5.18.2005

Question

True or False; All truth can be proven so by sufficient human reasoning?

5 Comments:

At 9:14 PM, Blogger Luke said...

well.. after other people have posted their answer I'd love to hear reasoning for the thought.

And I promise not to discriminate against anyone for their answers. (c:
Cross my heart hope to die (which is a pleasant prospect right now as I have this paper to write and exams tomorrow).. true you'd miss me but c'mon.. that's HEAVEN waiting! Don't grudge me that. Nah, I'll be alright = tea and coffee.

 
At 4:35 AM, Blogger MalaBOOYAH said...

I'm with Jon.

I'll leave it to Jon to back it up, though.

 
At 6:25 AM, Blogger Luke said...

i finished my paper.. now it's just the exams. life is good. lem stayed up and chatted me through the final pages. man, what a friend. i've decided... we should pray each other through these last two weeks. like it or not, i'm gonna do it (pray for ya's).

 
At 3:47 PM, Blogger Possum said...

Well, to answer the question well, I'd have to know what "prove" means.

Also: What is "sufficient human reason"?

I think that there are truths to which reason can never come with absolute certainty. The Trinity, for example. Without the Bible, we would never conclude there was a Trinity.

However, the Trinity can never be proved false, and I think that its likely possible to show through an indirect route, that the Christian faith and thus the Trinity is actually the most plausible view of God.

If "most plausible" means "prove" it might be possible. If you accept Revelation as a possible point to beign reasoning, well, it can be proved from Revelation, right?

So it's a tricky issue.

 
At 12:13 AM, Blogger Steve & Kitty said...

It's a difficult question for me to come up with a good answer for because there seems to be alot of tricky issues involved in even precisely defining what the question means.

However, here are a number of my own ad hoc replies, just cuz I like getting validation of my own thoughts.

1. My basic answer is potentially yes, actually no.

I think that the truth of something is proven to us when we are conscious of the thing itself. I.e. "There is X" is proven to me when I am conscious of X. Hopefully, what it means to be 'conscious of something' is pretty evident to people.

It is possible to be conscious of all things, since God is conscious of all things. Essentially, it seems that consciousness is the same across the board. Thus, any being with consciousness can potentially be conscious of anything that any being can be conscious of in themselves.

Consequentially, the 'potentially yes', all truths can be potentially proven to us.

However, the reason I used the delimiter 'in themselves', is that God's consciousness is the only consciousness that can actually be aware of all things.
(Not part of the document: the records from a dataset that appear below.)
Computed values

DFT (PBE) predicts that ordered Sc$_{0.75}$Al$_{0.25}$N [Pm$\bar{3}$m] has a mass per unit volume of 4.144 g/cm³, an average nearest-neighbor distance of 2.218 Å, a unit-cell edge length a of 4.436 Å, a mean interatomic distance between scandium and its 6 nearest neighbouring atoms of 2.218 Å and a mean interatomic distance between aluminum and its 6 nearest neighbouring atoms of 2.218 Å.
DFT-LDA predicts that Hf2CN [P4/mmm] has a mass per unit volume of 13.76 g/cm³, an average nearest-neighbor distance of 2.260 Å, a mean interatomic distance between nitrogen and its 6 nearest neighbouring atoms of 2.261 Å and a mean interatomic distance between carbon and its 6 nearest neighbouring atoms of 2.261 Å.
DFT (PBE) predicts that Na$_{2}$TaNbO$_{6}$ [P4mm] has a mass per unit volume of 5.447 g/cm³, an average nearest-neighbor distance of 2.068 Å, a unit-cell edge length a of 5.600 Å, a c of 4.043 Å and a mean interatomic distance between sodium and its 12 nearest neighbouring atoms of 2.830 Å.
DFT-LDA gives ordered CdTe$_{0.75}$Se$_{0.25}$ [P$\bar{4}$3m] a mass per unit volume of 5.985 g/cm³, an average nearest-neighbor distance of 2.691 Å, a unit-cell edge length a of 6.324 Å, a mean interatomic distance between tellurium and its 4 nearest neighbouring atoms of 2.772 Å and a mean interatomic distance between selenium and its 4 nearest neighbouring atoms of 2.642 Å.
DFT (PBE) predicts that PbTa$_{2}$SiC$_{2}$Ge$_{2}$ [P2] has a mass per unit volume of 8.231 g/cm³, an average nearest-neighbor distance of 2.166 Å, a unit-cell edge length a of 5.227 Å, a unit-cell parameter b of 5.806 Å, a c of 5.331 Å and an angle β between the conventional lattice vectors a and c of 107.1 degrees.
DFT (PBE) gives CsPbBrCl$_{2}$ perovskite [P4/mmm] a mass per unit volume of 4.130 g/cm³, an average nearest-neighbor distance of 3.129 Å, a unit-cell edge length a of 5.724 Å, a c of 6.024 Å, a mean interatomic distance between bromine and its 2 nearest neighbouring atoms of 3.012 Å and a mean interatomic distance between chlorine and its 2 nearest neighbouring atoms of 2.862 Å.
DFT (PBE) gives AlIn3As4 [P-43m] a mass per unit volume of 4.985 g/cm³, an average nearest-neighbor distance of 2.571 Å, a unit-cell edge length a of 6.069 Å, a mean interatomic distance between indium and its 4 nearest neighbouring atoms of 2.669 Å and a mean interatomic distance between aluminum and its 4 nearest neighbouring atoms of 2.512 Å.
DFT (PBE) predicts that TeSe$_{2}$ [P1] has a mass per unit volume of 5.251 g/cm³, an average nearest-neighbor distance of 2.516 Å, a mean interatomic distance between tellurium and its 2 nearest neighbouring atoms of 2.636 Å and a mean interatomic distance between selenium and its 2 nearest neighbouring atoms of 2.546 Å.
PBE+D3(BJ) gives WMoSTe$_{3}$ [Pmn2$_{1}$] a mass per unit volume of 8.471 g/cm³, an average nearest-neighbor distance of 2.616 Å, a unit-cell edge length a of 3.405 Å, a unit-cell parameter b of 13.62 Å, a c of 5.872 Å and a mean interatomic distance between tellurium and its 3 nearest neighbouring atoms of 2.716 Å.
DFT (PBEsol) predicts that Hf$_{5}$ZrGa$_{2}$N$_{2}$ [Cm] has a mass per unit volume of 11.86 g/cm³, an average nearest-neighbor distance of 2.333 Å, a unit-cell edge length a of 11.22 Å, a unit-cell parameter b of 3.316 Å, a c of 8.663 Å and an angle β between the conventional lattice vectors a and c of 90.00 degrees.
DFT (PBEsol) gives VTaO$_{4}$ [I4$_{1}$md] a mass per unit volume of 7.534 g/cm³, an average nearest-neighbor distance of 1.970 Å, a unit-cell edge length a of 6.627 Å, a c of 5.941 Å and a mean interatomic distance between tantalum and its 6 nearest neighbouring atoms of 1.993 Å.
DFT (r2SCAN) gives Au$_{2}$In$_{2}$SnSb [Amm2] a mass per unit volume of 9.622 g/cm³, an average nearest-neighbor distance of 2.861 Å, a unit-cell edge length a of 4.725 Å, a unit-cell parameter b of 9.489 Å, a c of 13.30 Å and a mean interatomic distance between tin and its 4 nearest neighbouring atoms of 2.908 Å.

Every other being's consicousness is limited in some way. Hence the 'actually no'.

2. In another way we can have something 'proven' to us in a weaker sense by authority. The degree to which the thing is 'proven' to us depends upon how much we trust the authority. This kind of 'proof' can never reach the type of proof in 1 since we can only be conscious of the existence of X and its likenesses, not of the essence of X like we can in 1.